How to Make Thanksgiving Easier
The more that you can do before the “big day”, the better things will go. Consider the following:
• One week ahead, plan the menu.
• Buy nonperishable items well in advance, anytime after planning the menu. Save your later shopping for perishables only.
• Purchase perishables, such as salad greens and fruit, two days in advance.
• One to three days ahead, make the salads. Frozen salads can be made even earlier. Most gelatin salads can be made two or three days in advance. For the tossed salad, wash and dry salad greens a day in advance and store in plastic bags.
• One to three days ahead, make the desserts. Cheesecakes and most pies can be made up to three days in advance. Pie crust dough can be made even earlier. Leave the whipped cream off the pies until the day of the dinner.
• Many vegetable dishes such as candied yams or scalloped potatoes can be made a day in advance and reheated in the microwave.
• Make sure that you start the turkey thawing in the refrigerator well in advance. Allow one day for every four pounds. Do not thaw the turkey on the counter. (It is possible to speed the process by immersing the turkey in its unopened package, breast side down, in cold water in the sink.
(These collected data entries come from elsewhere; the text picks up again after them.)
K2Zr2Te5 in C2/c was studied in ML-DFT (r2SCAN), where its effective mass of holes equals 0.54 mₑ.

Sc$_4$N$_2$O$_3$ (#15) by ML-r2SCAN -> electron effective mass 0.85 m_e
Ga$_2$Fe$_2$O$_7$ (#15) by ML-r2SCAN+U and HSE06 -> static dielectric constant 13.2
amorphous Tb1O0.6N0.6 on GaN by ML-r2SCAN with hybrid band edges (remark: a learned potential made the glass; this method failed a lab check; 4f levels left out) -> electron barrier 0.36 eV
cubic MnSe(100) covered by fcc Ag(110) by ML-r2SCAN+rVV10 with HSE06 band edges (remark: this method failed a lab check) -> electron barrier 1.20 eV
film of Pb$_3$Si on a-Al$_2$O$_3$ by ML-r2SCAN (remark: a learned potential made the glass; this method failed a lab check) -> effective work function 4.14 eV
Sr$_2$ZrTiO$_6$ (#225), oxygen vacancy diffusion, ion charge: -2, path: the easiest by ML-HSE06 on a learned potential's paths -> migration barrier 0.54 eV
GdVSiNiAg$_3$ (#11) by ML-r2SCAN -> shear modulus 41.5 GPa
RbCu9Ge3Te11 (Pmn21) by ML-r2SCAN+rVV10 (remark: without LO-TO splitting) -> highest zone-center phonon 237 cm-1
amorphous aluminum magnesium oxynitride (Al$_{0.79}$Mg$_{0.21}$O$_{0.254}$N$_{0.761}$) by ML-r2SCAN with HSE06's shift (remark: a learned potential made the glass; this method failed a lab check) -> estimated Tauc gap 3.74 eV
a-Mg$_{0.59}$Al$_{0.37}$Si$_{0.04}$O$_{1.22}$ by ML-r2SCAN (remark: a learned potential made the glass) -> estimated gap with tail states 3.63 eV
InP/In0.1875Al0.8125As on GaAs0.875Sb0.125(001) by ML-HSE06 + spin-orbit coupling (remark: this method failed a lab check) -> hole barrier from the first layer into the second 0.07 eV
Y$_2$MgF$_8$ (#12), (100) face, from the bulk band edges by ML-HSE06 -> ionization potential 10.88 eV
YTa$_3$O$_6$ (#189) by ML-r2SCAN -> hole mass 0.63 m_e
Sc$_4$Ti$_3$NbIrRh$_6$ (#160) by ML-r2SCAN -> shear modulus 62 GPa
C$_{16}$H$_{26}$N$_2$O$_7$ (#1) by ML-r2SCAN+rVV10 -> electron effective mass 11.4 m_e
TaS$_2$–1L MoS$_2$ interface by ML-r2SCAN+rVV10 -> unrelaxed work of separation 0.32 J/m²
Fe$_3$NiSi$_4$ (#146) by ML-PBEsol -> bulk modulus 236 GPa
Rb$_4$HgS$_3$ (#9) by ML-r2SCAN -> mean linear thermal expansion at 300 K 27.7 ppm/K
RbP$_4$CN$_3$ (#187), (0001) face by ML-r2SCAN+rVV10 -> surface energy 0.25 J/m2
a-Te$_{0.66}$S$_{0.23}$Ge$_{0.11}$ by ML-r2SCAN+rVV10 (remark: a learned potential made the glass) -> Young's modulus 18.6 GPa
antimony (Sb) (#166), dilute solid solution of tin by ML-r2SCAN+rVV10 -> heat of solution from its element 0.05 eV
Ni$_2$Pt$_9$Au (#123), (215) face by ML-RPBE -> adsorption energy of S by RPBE -1.51 eV
F-43m CuCl(100) on I-42d CaGeN2(001) by ML-r2SCAN+rVV10 with HSE06 band edges -> valence offset (film less substrate) 0.86 eV
Sr2VWO6 (C2/m), (100) surface by ML-r2SCAN+U -> surface energy 1.40 J/m2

Predictions of a model fitted to DFT for possibly hypothetical materials (not calculations):

Q: What does ML-r²SCAN give for orthorhombic SrSPtZn2 [Imm2, orthorhombic]?
A: The ħω_p is 4.15 eV.

Task: estimate the ML-r2SCAN+U+rVV10 result for the (001) surface of Cr3(PO4)2 [P21/c].
Answer: E_surf 0.78 J/m2

Task: estimate the ML-r2SCAN+rVV10 result for Cr(110) on GeO2(0001) (quartz structure) (remark: this method failed a lab check).
Answer: interfacial work of separation 1.75 J/m2

Q: What does ML-r²SCAN give for hexagonal MoCd3N4 [P-6m2, hexagonal]?
A: The r2SCAN electronic dielectric constant is 8.9.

formula	space group	functional	result
Er2Sc	Fd-3m	ML-r2SCAN meta-GGA	orientation-averaged linear expansion coefficient α(300 K) 10 ppm/K
CsRb3Pb2Se4S2	P1	ML-r²SCAN+rVV10, quasi-harmonic to first order	mean linear thermal expansion coefficient at 300 K from r2SCAN 29 ppm/K
AuSbTe2	R-3m	ML-r2SCAN meta-GGA	orientation-averaged linear expansion coefficient α(300 K) 21 ppm/K
AgCa2Sr8	Immm	ML-r²SCAN, quasi-harmonic to first order	mean linear thermal expansion coefficient at 300 K from r2SCAN 20 ppm/K
CuMn3N	Pm-3m	ML-r²SCAN, quasi-harmonic to first order	mean linear thermal expansion coefficient at 300 K from r2SCAN 11 ppm/K
CaLaAlO4	Pnma	ML-r²SCAN, quasi-harmonic to first order	mean linear thermal expansion coefficient at 300 K from r2SCAN 7 ppm/K
La6Si2C	P21/c	ML-r2SCAN meta-GGA	orientation-averaged linear expansion coefficient α(300 K) 10 ppm/K
palmierite-type V2Sr3O8	-	ML-r²SCAN+rVV10, quasi-harmonic to first order	mean linear thermal expansion coefficient at 300 K from r2SCAN 14 ppm/K
ScCdIO6	P-31c	ML-r2SCAN meta-GGA	orientation-averaged linear expansion coefficient α(300 K) 8 ppm/K
MoBO3	R-3c	ML-r2SCAN meta-GGA	orientation-averaged linear expansion coefficient α(300 K) 3 ppm/K
Co12Fe6Gd3Li2Ge18	Pmc21	ML-r²SCAN, quasi-harmonic to first order	mean linear thermal expansion coefficient at 300 K from r2SCAN 12 ppm/K
VAlO4	I41/amd	ML-r2SCAN meta-GGA	orientation-averaged linear expansion coefficient α(300 K) 5 ppm/K
Ni2VGe3	Pnma	ML-r²SCAN, quasi-harmonic to first order	mean linear thermal expansion coefficient at 300 K from r2SCAN 11 ppm/K
IrGa9ScY	P42/mmc	ML-r²SCAN, quasi-harmonic to first order	mean linear thermal expansion coefficient at 300 K from r2SCAN 15 ppm/K
ZnSrGe2	Cmcm	ML-r2SCAN meta-GGA	orientation-averaged linear expansion coefficient α(300 K) 18 ppm/K
Zn3CoY4	Pmm2	ML-r²SCAN, quasi-harmonic to first order	mean linear thermal expansion coefficient at 300 K from r2SCAN 13 ppm/K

Estimates, from a fitted model

# ML-estimated tensile modulus [GPa]; ML-estimated Debye temperature [K]; ML-estimated indentation hardness [gigapascals]; ML-estimated average atomic volume [Å³]; ML-estimated coefficient of thermal conductivity [W/m·K]
CsBiF4 = 38.6, 190, 1.34, 19.3, 0.65
Cr0.95Sb0.05Cl3 = 35.7, 250, 2.30, 22, 1.8
Cu2MoSi4 = 232, 540, 8.0, 13.7, 20
TaNbBi2O8 = 133, 320, 4.84, 13.7, 1.2
TiCu2 = 145, 370, 3.40, 13.3, 31
Nb3.49Fe9.51 (R-3m) = 232, 420, 11.4, 12.9, 15
Hf0.3Zr0.7B1.97 = 524, 820, 20.2, 10.1, 100
GeB2W5 = 394, 400, 18.3, 12.7, 20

Output of a DFT surrogate for materials that may not exist (not simulated directly)

At the ML-r2SCAN with HSE06's shift level, non-crystalline Si-Al-Mg-Sr-O-N (cation ratio Si:Al:Mg:Sr = 45:23:24:8, N/(N+O) = 0.44) (remark: a learned potential made the glass; this method failed a lab check) shows an estimated Tauc gap of 4.76 eV.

The trick is to keep the temperature in the sink below forty degrees for food safety. Use a thermometer and plan on replacing the water every thirty minutes. Obviously, it’s less hassle and safer to thaw the bird in the refrigerator.)
• The cranberry sauce and turkey stuffing can be made a day or two in advance.
• We like our rolls fresh from the oven and so bake them on Thanksgiving Day. A mix can cut down on Thanksgiving Day chaos. If you are not making your rolls from a mix, assemble all the dry ingredients in the recipe two or three days ahead so that all you have to add is the water and butter and start the mixing process. If you are a little adventuresome, you can mix the dough to or three days in advance and immediately refrigerate it. The yeast will remain dormant at the forty degree temperature of your refrigerator. Early in the morning, remove the dough to the counter. As the dough comes to room temperature, the yeast will go to work. It may not take that long but allow at least eight hours for the dough to come to room temperature and rise twice. Incidentally, that long slow rise, will give the yeast plenty of time to develop wonderfully complex flavors for some of the best rolls ever.